The outgoing president of the European Commission fired a direct salvo at the Bank of Spain in a speech a few days ago, blaming Spain’s central bank for the economic crisis and the collapse of the property market.
José Manuel Durão Barroso charged the bank with “major errors in supervision” during a seminar at Menéndez Pelayo University in Santander.
Barroso used the speech to deflect blame from the EU, mocking the information that was flowing from Spain before the crisis. Whenever the Commission asked about Spain’s market, they were told “the Bank of Spain was the best central bank in the world,” he said, according to translations in the English press.
“Each time we asked how the banks were in Spain, how were the savings banks in face of the rumours in the market, the response was: ‘Everything is perfect’,” Barroso told the forum.
Barroso’s accusation is hardly shocking. And scholars can spend many hours debating the pros and cons of the EU’s handling the run-up to the crisis. Bbut the straight-forward nature of Barroso’s attack on Spain’s top financial institution is still worthy of note. It is rare to hear a top-level politician use such direct language to criticize a powerful entity, even if he was simply trying to defend the EU’s performance.

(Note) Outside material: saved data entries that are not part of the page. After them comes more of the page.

crystal  space group  theory  bulk modulus K [GPa]
TiW5Re2  R-3m  ML-r2SCAN meta-GGA  308
Tm2Cu2Pb  Cmmm  ML-r2SCAN meta-GGA  79
Ho5NbSn2Bi4  Pbcm  ML-r²SCAN+rVV10  72
Sc8SeS3O24  Immm  ML-r²SCAN+U  146
TlIn2Y2O6(PO4)  R-3  ML-r²SCAN+rVV10  142
TlGaCo2P8  P31m  ML-r2SCAN meta-GGA  92
BaLaH2O7  P4212  ML-r²SCAN+U  56
La2OS2  Pnma  ML-r²SCAN+U  64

The Bank of Spain “allowed the growth of private debt, the problems in the housing market, and that entire bubble. And was that the responsibility of the European Central Bank, the International Monetary Fund or [German Chancellor Angela] Merkel?” Barroso said. “Those were very important supervision errors. And we need to take that on board.”
Of course, the EU might have a right to complain, since it poured €41 billion into Spain’s banking system in 2012 to prop up the market. In the long run, the crisis will result in a stronger EU, he said.
“The crisis had as a consequence an unprecedented strengthening of the community’s powers,” Barroso said. “We have gone towards more, not less, integration.”